How do I Know if the reports are correct? |
Report / Dashboard |
Step by Step Guide to BI Testing
We must ensure the reports are delivered correctly. But BI report is just a final output of a very long data pipeline. So, if the report is wrong, it is not necessary that the defect is in the report; the root cause of the defect might be somewhere along with the breadth of the data pipeline.
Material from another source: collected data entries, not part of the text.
O 10.661 8.171 5.762
O 6.687 0.996 5.953
O 0.869 4.947 5.954
In 8.315 5.075 5.956
O 5.047 6.899 6.078
In 2.812 4.144 6.442
In 9.734 0.564 6.466
Zn 2.913 0.985 6.548
O 4.264 2.457 6.588
In 8.679 8.301 6.599
O 0.744 10.792 6.644
Zn 0.342 6.614 6.788
In 3.974 8.458 6.866
O 1.605 2.451 7.001
O 9.786 2.645 7.021
Zn 5.684 5.485 7.345
O 4.176 10.581 7.259
O 9.419 6.366 7.351
O 1.865 7.855 7.418
O 6.996 8.888 7.723
In 6.426 10.926 7.676
O 7.477 4.486 7.805
Ga 0.806 9.369 7.821
O 4.054 4.596 8.046
O 8.476 0.483 8.184
Ga 4.473 2.771 8.53
O 10.1 9.137 8.543
O 6.143 1.953 8.648
In 8.15 2.633 8.559
In 0.313 2.908 8.63
Zn 8.606 5.58 8.998
O 4.234 8.498 8.99
O 5.902 6.229 9.215
O 1.991 9.847 9.242
Ga 3.91 10.42 9.151
O 3.432 1.314 9.364
Zn 2.382 7.777 9.404
O 10.973 1.102 9.56
O 9.607 3.892 9.601
O 0.543 6.931 9.63
In 6.317 8.252 9.624
O 1.898 3.726 9.692
O 5.749 10.487 9.786
Ga 10.025 7.916 10.021
O 8.276 7.196 10.094
In 9.358 10.97 10.058
Zn 1.629 0.447 10.187
Ga 4.717 5.338 10.271
O 4.644 3.488 10.364
Zn 6.184 1.373 10.579
O 8.146 1.637 10.617
O 3.142 6.447 10.652
In 1.23 5.342 10.824
Ga 3.009 2.798 11.001
O 9.9 9.349 11.272
In 9.356 3.049 11.705
O 2.124 1.356 11.753
O 3.277 9.351 11.835
O 0.291 3.787 11.946
Zn 7.531 6.338 11.875
Ga 4.165 7.559 11.939
O 5.814 8.561 11.912
O 5.355 5.997 11.962
Cl 10.227 6.349 12.121
O 5.139 1.241 12.177
O 7.84 4.448 12.157
Zn 4.924 10.355 12.299
O 2.824 4.125 12.37
O 10.082 1.239 12.754
Ga 9.824 8.705 13.045
Ga 0.894 1.138 13.106
O 8.133 7.778 13.177
Al 1.337 3.919 13.34
Zn 4.209 5.068 13.404
Ga 2.293 9.088 13.401
O 3.33 7.344 13.55
O 0.644 8.18 13.549
Ga 5.765 1.99 13.705
Al 7.385 4.091 13.832
Ga 6.569 8.49 13.76
O 7.619 2.245 13.879
O 5.605 3.809 13.867
O 1.436 10.673 13.995
O 6.15 10.25 14.05
O 1.2 2.494 14.276
O 1.418 5.3 14.343
Cl 9.656 4.15 14.486
O 9.489 9.859 14.458
In 9.172 1.006 14.72
Al 0.771 6.871 14.756
O 7.297 5.529 14.963
O 3.149 9.279 15.132
O 5.697 7.65 15.249
O 5.207 1.445 15.409
O 4.075 5.714 15.366
Al 3.678 7.555 15.406
O 10.179 7.128 15.473
Al 1.902 10.389 15.748
Al 6.106 10.937 15.682
O 2.98 3.404 15.886
Al 5.747 5.689 15.901
Al 8.606 6.382 15.935
Al 9.817 8.888 15.916
Al 2.351 5.09 16.033
O 1.997 6.974 16.009
Al 1.31 2.499 16.104
O 7.78 0.239 16.206
O 10.444 1.881 16.229
O 8.197 8.161 16.311
O 2.148 0.976 16.374
O 0.384 9.61 16.43
Al 4.494 2.757 16.465
O 0.612 4.171 16.611
Al 9.839 3.499 16.824
O 5.706 4.063 16.774
O 5.52 9.762 16.831
Al 6.52 8.22 16.94
O 8.86 5.066 17.131
O 8.049 2.724 17.215
O 4.043 7.676 17.341
O 6.619 6.38 17.369
Al 7.26 4.233 17.615
O 2.666 10.109 17.713
Al 7.9 1.076 17.776
O 2.587 5.199 17.845
Al 4.178 9.324 17.884
O 4.235 1.895 17.971
Al 2.565 1.005 18.211
O 1.447 2.463 18.212
Al 0.902 9.518 18.157
Al 2.728 6.874 18.274
Al 1.149 4.292 18.48
O 10.149 3.379 18.638
O 1.351 7.896 18.635
O 6.476 0.51 18.672
O 6.788 8.496 18.719
O 10.17 9.02 18.696
O 9.328 0.747 18.771
Al 10.868 1.759 18.914
O 0.06 5.664 18.903
O 0.83 0.134 18.955
Al 7.194 6.76 19.132
O 7.44 4.667 19.326
Al 9.421 4.967 19.304
Al 10.671 7.358 19.324
O 8.915 6.749 19.381
Al 5.088 1.47 19.499
O 4.563 9.329 19.655
Al 9.478 10.255 19.727
Al 6.389 9.943 19.815
O 3.321 0.819 19.937
O 3.459 6.744 19.925
O 1.87 4.221 20.298
O 5.949 6.36 20.34
O 5.957 2.767 20.475
O 0.423 1.849 20.633
O 7.981 10.183 20.566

Where is the defect in the data pipeline? |
BI Data Pipeline |
The data pipeline can be divided into two distinct stages:
- Part A: Data Processing & Storage
-
- Source data
- ETL
- Database/Data warehouse
- Part B: BI Testing
-
- Data Layer
- Reports
- Dashboards
Part A: Data Processing and Storage
- Source Data: The data for business intelligence system comes from diverse sources and applications such as CRM, ERP, OMS The data in the source system can have data issues because of the way data was entered or system issues. For example. Sales number could be populated as 1000 instead of 100. BI teams do not have any control over the source data. However, the defect in data can propagate downstream to reports. Therefore validating the integrity of Source Data Testing becomes out most important.
- ETL: The data are extracted from the source system, transformed and loaded to the data warehouse. The transformation from OLTP to OLAP is a crucial process involving business rules with many related transformations like aggregating, summarizing, deriving, deduplicating, restructuring and integrating. This transformation have a high chance of errors, mistakes, missteps, and miscalculations. For example, a file might be accidentally loaded twice. Customer data is integrated incorrectly because the names are not an exact match. Such issues can be only captured by thoroughly testing the ETL process. Check more on ETL Testing
- Ddatabase/Data Warehouse: Regardless of the testing on the source and the ETL the data in the Data warehouse could still be wrong. Here’s an example. The ETL process loaded Orders from the source. Later on, it ran other ETL processes to load the shipment. The order comes from Othe MS system and the Shipment from the Way Bill system. It possible that some orders were missed in the data warehouse. So it is possible to have shipment data without the orders. It is also possible that the orders data was accidentally deleted from the data warehouse. Look more into Data Warehouse Testing.
Part B: BI Testing
- Data Layer: The data layer or metadata layer provides a high-level object for easy use and access to business users. The metadata or the business objects mainly consists of the dimensions, measures, lookups, calculated metrics, joins, hierarchy, etc. These data classes are derived from the databases and are kind of soft data transformations. As in any development, mistakes can happen; Hence the need to test the data layer.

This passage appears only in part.